Four trustees Thursday approved the 2019-2020 LCAP, which must be submitted to the state on June 30. School Board president Frank Magarino was absent. The California Department of Education must approve the district’s LCAP by Sept. 30, according to DNUSD Assistant Superintendent of Business Jeff Napier.

The Local Control Accountability Plan is a roadmap each California school district develops documenting how additional dollars will be spent on services for high-needs students. Under the state’s Local Control Funding Formula, districts receive extra funding for services for low-income students, foster students, homeless students and English language learners.

On June 19, DNUSD Superintendent Jeff Harris presented an LCAP that included a total allocation of $5,780,580 in LCFF dollars, with $1,300 left over.

The 2019-2020 LCAP also calls for hiring one part-time bilingual instructional assistant and increasing the hours of another bilingual instructional assistant from 5.5 hours to 6.5 hours – or a half-hour less than full time, according to Godla.

On Thursday, Ryan Kober, a facilitator with Building Healthy Communities, which helped coordinate a series of six public meetings on the LCAP in conjunction with True North, noted that the proposal for two additional counselors at the K8 level received overwhelming support from parents.

“I want to state that the use of counseling techs (at) elementary levels is not currently recognized by the California Association of School Counselors,” Kober said. “My recommendation would be to go to the existing K8 counselors and ask them which they would prefer — two full-time counselors or one full-time counselor and two counseling techs — because they would have the best perspective on the kinds of support they need.”

Godla said counseling technicians can offer behavioral instruction, including resiliency training, to most students at a school site, leaving counselors to focus on more intensive small-group and individual social and emotional interventions. Counseling technicians would also be able to help determine which school had the greatest need for more intensive interventions, he said.

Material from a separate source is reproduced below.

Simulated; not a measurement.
{"material": "amorphous SiO₂/largely crystalline HfO₂ with an oxide layer of Po, at 3.6×10¹⁴ cations/cm²", "family": "thinner and thicker dipole layers between amorphous silica and largely crystalline hafnia", "design": {"dopant": "Po", "codopant": null, "share": 50, "cations": 4}, "added_cations_1e14_per_cm2": {"Po": 3.63}, "method": "Learned potentials made this structure. NEP89 quenched the two films, and PET-MAD relaxed them, and then, with every mass set to 25 u, melted the middle of the stack at 5000 K, held it at 3200 K for 4.5 ps, cooled it to 1400 K in 9 ps and then to 100 K, and relaxed it. r²SCAN at 500 eV (PAW, Γ point, dipole correction) then relaxed it for up to 12 steps, towards 0.12 eV/Å. Atoms tagged 0 stayed where the potentials put them, and those tagged 2 moved as one body. The undoped stacks' and crystalline oxides' values were calculated beforehand in the DFT code, with the same PAW files. A threshold shift is the vacuum step of a blank, which is the same stack with a layer of HfO₂, less this stack's. The blank's layer has as many cations as this one. What HSE06 adds to the blank is taken from a blank with eight. No cell was tested for whether bonds still join the silica to the hafnia.", "check_against_measurements": "At this dose the method failed its check. With La, Al and Y, mean shifts from the blank were 0.165 V off, where predicting no shift gives 0.166, though the three came out in the measured order. From the stack with no layer, which wasn't the check's zero, they were 0.05 V off. The measured values were interpolated or scaled from other doses, and the other elements and quantities are unchecked at this one. No measured shift was compared for Po.", "limits": "There is no silicon channel, gate metal or fixed charge, and the layer was put at the interface by hand. The potentials have no explicit long-range electrostatics. PET-MAD's energies favour large dipoles more than r²SCAN's do, so it probably exaggerates differences between layers. The slab's free faces can set its gap. The melt's height is fixed by an assumed volume for each oxide, which the added thickness mostly repeats.", "note": "This is one small glass. Its step scatters from glass to glass by 0.6 to 1.2 V, depending on the layer, so only the mean of many is a prediction. A state's shares are as the DFT code divides it among the atoms, and another division would give other shares.", "zero_of_the_shifts": "The blank only adds HfO₂ to HfO₂, which should shift nothing, yet its vacuum step lies 0.21 ± 0.05 V from that of the stack with no layer, for an unknown cause. So the zero of these shifts is unsure by about that much, and those from the blank were mostly more negative than the measured ones.", "threshold_shift_of_all_cells_V": {"mean": -0.795, "standard_error": 0.072, "cells": 125, "mean_from_the_stack_with_no_layer": -0.567}, "r2SCAN": {"vacuum_step_hafnia_less_silica_eV": -1.557, "slab_gap_eV": 3.392, "highest_filled_state_shares": {"Si": 0.0, "O": 0.95, "Hf": 0.05, "Po": 0.0}, "lowest_empty_state_shares": {"Si": 0.0, "O": 0.45, "Hf": 0.12, "Po": 0.43}, "threshold_shift_V": 0.376, "largest_force_left_eV_per_angstrom": 0.099, "dopants": {"Po": {"effective_coordination_number": 4.33, "oxygen_bond_angstrom": 2.139, "share_of_its_oxygens_on_Si": 0.19, "share_of_its_oxygens_on_Hf": 0.81}}, "Si_O_Si_bridges": 45, "oxygens_on_one_Si": 6, "O_O_bonds": 0}, "structure_from_the_learned_potentials": {"cell_angstrom": [10.5, 10.5, 28.0], "elements": "Si O O O O O O O O O Si Si O Si O O O O O Si O O Si Si Si O O Si O O O O O Si Si Si Si O O O Si O Si O O Si O Si O O O O O O O Si Si O O Si O Si Si O O Si O O O O O Si Hf Hf O Hf Hf O O O Hf O Hf O O O O O O O O O O O Hf Hf O O O O O O O O O O O Hf O O O Hf O Hf Hf O Hf O O Hf O Hf Hf O O Hf O O Hf O O Hf Hf O Hf O O O Hf O Hf O O Hf Po Po O O O Po Po O O O O O", "tags": "010010000000111110100001100110100011110101010110101010110010011000011110111212122212222222211122112221121221121212111212122211122111212111121221111111111111", "positions_angstrom": [[1.001, 0.464, 6.317], [0.831, 9.263, 10.132], [0.733, 9.462, 5.69], [10.414, 1.648, 5.976], [2.796, 9.09, 11.981], [9.079, 9.995, 8.654], [3.467, 5.588, 7.529], [7.79, 6.24, 5.329], [2.524, 7.428, 5.704], [0.857, 7.606, 7.642], [3.625, 1.691, 6.781], [9.263, 5.832, 5.912], [5.364, 3.711, 14.179], [4.276, 9.707, 11.826], [4.409, 3.955, 11.77], [6.965, 4.328, 12.206], [7.359, 6.792, 11.586], [1.061, 4.887, 7.879], [0.428, 10.015, 12.687], [0.24, 6.236, 8.272], [2.949, 3.075, 7.268], [9.174, 3.035, 8.009], [0.988, 7.881, 6.04], [7.931, 5.319, 11.362], [1.016, 3.368, 12.335], [4.939, 6.402, 5.381], [7.831, 2.153, 5.951], [9.166, 1.738, 11.151], [1.34, 4.892, 11.822], [4.55, 7.909, 7.461], [4.585, 2.009, 10.12], [6.599, 3.22, 8.009], [0.977, 0.293, 7.923], [2.572, 4.368, 8.142], [5.468, 4.572, 12.784], [0.075, 10.367, 9.212], [0.304, 6.071, 11.459], [7.391, 9.085, 10.509], [10.41, 6.859, 5.319], [5.38, 8.517, 12.136], [3.802, 6.824, 6.496], [7.964, 2.298, 10.198], [9.294, 2.764, 6.385], [7.97, 4.804, 9.808], [5.089, 1.95, 6.113], [6.388, 7.912, 11.026], [2.91, 4.032, 9.66], [7.906, 3.385, 8.986], [10.036, 2.95, 11.788], [3.947, 0.714, 8.014], [2.623, 7.881, 15.238], [9.305, 6.053, 7.536], [10.303, 1.098, 10.196], [6.349, 5.993, 7.491], [0.791, 3.35, 13.94], [3.531, 3.054, 10.794], [7.565, 9.588, 8.985], [6.233, 4.165, 5.554], [0.771, 7.469, 12.072], [6.339, 5.727, 5.884], [6.504, 0.295, 8.759], [4.956, 0.652, 9.268], [1.194, 9.005, 11.72], [2.498, 0.951, 5.869], [7.126, 8.416, 7.966], [6.422, 2.822, 6.422], [9.533, 4.225, 5.66], [9.392, 5.488, 12.06], [5.604, 7.234, 9.772], [2.265, 2.499, 11.688], [4.501, 9.955, 10.234], [5.906, 7.376, 8.196], [3.856, 0.24, 17.114], [0.101, 0.176, 17.217], [5.125, 6.098, 13.046], [8.874, 6.972, 22.252], [7.155, 10.354, 17.15], [1.87, 8.226, 20.668], [0.138, 5.873, 15.114], [1.873, 0.251, 20.862], [3.622, 9.638, 21.151], [5.372, 8.226, 20.67], [9.084, 2.966, 18.476], [0.126, 5.822, 22.675], [3.622, 3.015, 22.623], [8.873, 5.499, 20.866], [0.123, 8.262, 22.624], [5.371, 2.975, 20.666], [7.118, 3.014, 22.622], [7.122, 8.264, 22.627], [3.624, 0.575, 22.676], [3.857, 9.556, 18.889], [3.679, 4.197, 19.12], [3.368, 5.574, 15.05], [3.623, 4.387, 21.151], [0.123, 9.637, 21.154], [5.763, 1.094, 18.016], [5.254, 3.921, 16.79], [0.123, 3.014, 22.62], [7.122, 0.575, 22.681], [1.873, 2.977, 20.666], [3.093, 6.984, 17.844], [5.277, 9.216, 16.715], [3.623, 5.824, 22.678], [7.096, 3.936, 18.728], [8.872, 8.226, 20.67], [5.374, 0.25, 20.862], [9.475, 3.99, 14.765], [8.92, 3.918, 16.732], [5.372, 5.501, 20.863], [8.049, 6.615, 17.516], [7.122, 9.637, 21.156], [10.189, 0.683, 15.358], [1.874, 6.971, 22.25], [5.208, 2.918, 18.577], [0.443, 1.966, 18.097], [9.212, 7.156, 15.638], [8.872, 0.25, 20.867], [4.768, 1.335, 15.458], [5.373, 1.722, 22.25], [0.104, 7.331, 17.247], [8.872, 1.722, 22.251], [5.372, 6.972, 22.252], [7.121, 5.825, 22.676], [5.655, 6.546, 16.243], [7.056, 5.109, 16.699], [1.994, 10.359, 16.795], [0.123, 0.574, 22.677], [1.874, 1.724, 22.249], [8.083, 2.747, 14.387], [10.422, 9.563, 18.994], [1.761, 6.48, 16.384], [7.121, 4.388, 21.151], [8.534, 1.179, 17.773], [0.124, 4.387, 21.15], [7.314, 0.055, 15.022], [9.076, 8.388, 14.166], [0.086, 4.282, 19.065], [9.085, 8.127, 18.572], [1.875, 5.502, 20.86], [9.356, 10.3, 13.858], [3.619, 8.265, 22.621], [8.872, 2.976, 20.668], [1.863, 3.378, 18.541], [3.637, 3.578, 15.481], [4.531, 7.324, 14.646], [7.295, 9.217, 18.88], [1.998, 4.438, 16.858], [0.112, 6.303, 9.863], [6.228, 1.448, 13.936], [4.85, 7.818, 18.322], [4.601, 0.412, 12.812], [8.486, 0.817, 12.293], [8.882, 9.166, 16.809], [3.362, 2.086, 17.819], [8.021, 5.568, 14.99]]}, "structure_after_r2SCAN": {"cell_angstrom": [10.5, 10.5, 28.0], "elements": "Si O O O O O O O O O Si Si O Si O O O O O Si O O Si Si Si O O Si O O O O O Si Si Si Si O O O Si O Si O O Si O Si O O O O O O O Si Si O O Si O Si Si O O Si O O O O O Si Hf Hf O Hf Hf O O O Hf O Hf O O O O O O O O O O O Hf Hf O O O O O O O O O O O Hf O O O Hf O Hf Hf O Hf O O Hf O Hf Hf O O Hf O O Hf O O Hf Hf O Hf O O O Hf O Hf O O Hf Po Po O O O Po Po O O O O O", "tags": "010010000000111110100001100110100011110101010110101010110010011000011110111212122212222222211122112221121221121212111212122211122111212111121221111111111111", "positions_angstrom": [[1.001, 0.464, 6.317], [0.876, 9.25, 10.102], [0.733, 9.462, 5.69], [10.414, 1.648, 5.976], [2.864, 9.138, 11.981], [9.079, 9.995, 8.654], [3.467, 5.588, 7.529], [7.79, 6.24, 5.329], [2.524, 7.428, 5.704], [0.857, 7.606, 7.642], [3.625, 1.691, 6.781], [9.263, 5.832, 5.912], [5.346, 3.462, 13.948], [4.366, 9.694, 11.832], [4.577, 4.132, 11.542], [7.122, 4.266, 12.219], [7.421, 6.767, 11.567], [1.061, 4.887, 7.879], [0.512, 10.035, 12.63], [0.24, 6.236, 8.272], [2.949, 3.075, 7.268], [9.174, 3.035, 8.009], [0.988, 7.881, 6.04], [8.021, 5.302, 11.351], [1.146, 3.373, 12.336], [4.939, 6.402, 5.381], [7.831, 2.153, 5.951], [9.24, 1.755, 11.162], [1.427, 4.91, 11.841], [4.55, 7.909, 7.461], [4.645, 2.013, 10.109], [6.599, 3.22, 8.009], [0.977, 0.293, 7.923], [2.572, 4.368, 8.142], [5.592, 4.504, 12.71], [0.085, 10.35, 9.203], [0.385, 6.076, 11.451], [7.398, 9.076, 10.51], [10.41, 6.859, 5.319], [5.408, 8.442, 12.142], [3.802, 6.824, 6.496], [8.02, 2.315, 10.226], [9.294, 2.764, 6.385], [8.006, 4.809, 9.794], [5.089, 1.95, 6.113], [6.425, 7.874, 11.016], [2.884, 4.012, 9.653], [7.906, 3.385, 8.986], [10.169, 2.941, 11.781], [3.947, 0.714, 8.014], [2.955, 7.779, 15.168], [9.305, 6.053, 7.536], [10.337, 1.079, 10.197], [6.349, 5.993, 7.491], [0.932, 3.318, 13.938], [3.633, 3.106, 10.757], [7.565, 9.588, 8.985], [6.233, 4.165, 5.554], [0.866, 7.476, 12.049], [6.339, 5.727, 5.884], [6.504, 0.295, 8.759], [4.965, 0.647, 9.26], [1.277, 9.01, 11.681], [2.498, 0.951, 5.869], [7.126, 8.416, 7.966], [6.422, 2.822, 6.422], [9.533, 4.225, 5.66], [9.478, 5.485, 12.055], [5.624, 7.209, 9.774], [2.445, 2.549, 11.747], [4.554, 9.945, 10.238], [5.906, 7.376, 8.196], [4.18, 0.177, 17.12], [0.427, 0.122, 17.198], [5.365, 6.009, 13.146], [9.238, 6.923, 22.253], [7.49, 10.308, 17.169], [2.234, 8.177, 20.669], [0.42, 5.825, 15.122], [2.238, 0.203, 20.864], [3.987, 9.589, 21.153], [5.737, 8.177, 20.671], [9.45, 2.905, 18.485], [0.49, 5.773, 22.677], [3.987, 2.966, 22.624], [9.237, 5.451, 20.867], [0.487, 8.213, 22.626], [5.735, 2.927, 20.668], [7.483, 2.965, 22.623], [7.486, 8.216, 22.628], [3.988, 0.526, 22.677], [4.178, 9.526, 18.91], [4.041, 4.14, 19.105], [3.746, 5.456, 15.158], [3.987, 4.338, 21.153], [0.487, 9.588, 21.155], [6.079, 1.036, 18.028], [5.653, 3.779, 16.714], [0.488, 2.965, 22.622], [7.486, 0.526, 22.682], [2.238, 2.928, 20.668], [3.413, 6.973, 17.814], [5.6, 9.142, 16.739], [3.988, 5.776, 22.68], [7.43, 3.902, 18.739], [9.236, 8.178, 20.671], [5.739, 0.202, 20.863], [9.656, 3.962, 14.77], [9.248, 3.863, 16.751], [5.736, 5.452, 20.864], [8.42, 6.571, 17.572], [7.487, 9.588, 21.157], [10.446, 0.632, 15.353], [2.239, 6.923, 22.251], [5.564, 2.869, 18.573], [0.78, 1.912, 18.093], [9.525, 7.132, 15.657], [9.236, 0.201, 20.868], [5.03, 1.254, 15.467], [5.738, 1.673, 22.251], [0.459, 7.337, 17.224], [9.237, 1.674, 22.253], [5.736, 6.923, 22.253], [7.485, 5.776, 22.677], [5.945, 6.474, 16.424], [7.387, 5.077, 16.794], [2.318, 10.32, 16.775], [0.488, 0.526, 22.678], [2.238, 1.675, 22.251], [8.19, 2.75, 14.47], [10.773, 9.534, 18.989], [2.08, 6.415, 16.368], [7.486, 4.339, 21.152], [8.863, 1.134, 17.776], [0.488, 4.339, 21.152], [7.56, 0.015, 15.038], [9.306, 8.362, 14.193], [0.438, 4.232, 19.07], [9.445, 8.092, 18.589], [2.24, 5.453, 20.861], [9.523, 10.284, 13.887], [3.983, 8.216, 22.623], [9.236, 2.927, 20.669], [2.2, 3.326, 18.554], [3.93, 3.449, 15.566], [4.877, 7.213, 14.736], [7.64, 9.171, 18.891], [2.28, 4.383, 16.877], [0.144, 6.301, 9.866], [6.462, 1.394, 13.922], [5.151, 7.781, 18.344], [4.818, 0.384, 12.79], [8.584, 0.855, 12.349], [9.202, 9.114, 16.818], [3.706, 2.075, 17.744], [8.278, 5.56, 15.055]]}, "run_times": ["melt and quench of 2 cells with the learned potential PET-MAD, 64 runs (156 atoms): 1,996 to 5,693 s each on 4 vCPUs (AMD EPYC, Intel Xeon).", "r²SCAN relaxation, 128 runs (156 atoms): 351 to 2,498 s each on 16 vCPUs (AMD EPYC, Intel Xeon).", "HSE06 single point, 4 runs (156 atoms): 860 to 1,402 s each on 16 vCPUs (AMD EPYC, Intel Xeon)."]}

However, Godla noted, a downside to having a counselor and two counseling technicians would be determining the responsibility of a counseling tech versus a counselor.

“Having eight counselors, you don’t have to decide what’s a Tier 1 and a Tier 2 and 3 activity,” Godla said.

Under the district’s Multi-tiered Systems of Support approach to counseling services, Tier 1 interventions target the most students, while Tier 2 and Tier 3 students target those with greater social and emotional needs.

Deciding where to place the additional counselor and the counseling technicians would involve looking at each school’s needs.

“Some of our schools might (have a) small population,” he said. “But they have a lot of Tier 3 students that have a lot of social and emotional support needs. We would probably put the techs at schools that don’t have as many Tier 3 (students), but we would want to have a little bit more discussion.”

Godla, who retired last week, said the district’s new superintendent of curriculum and instruction, Tom Kissinger, would be instrumental in making that decision. Godla said the district would also be monitoring the efficiency of the additional counselor and two counseling technicians at the K8 level.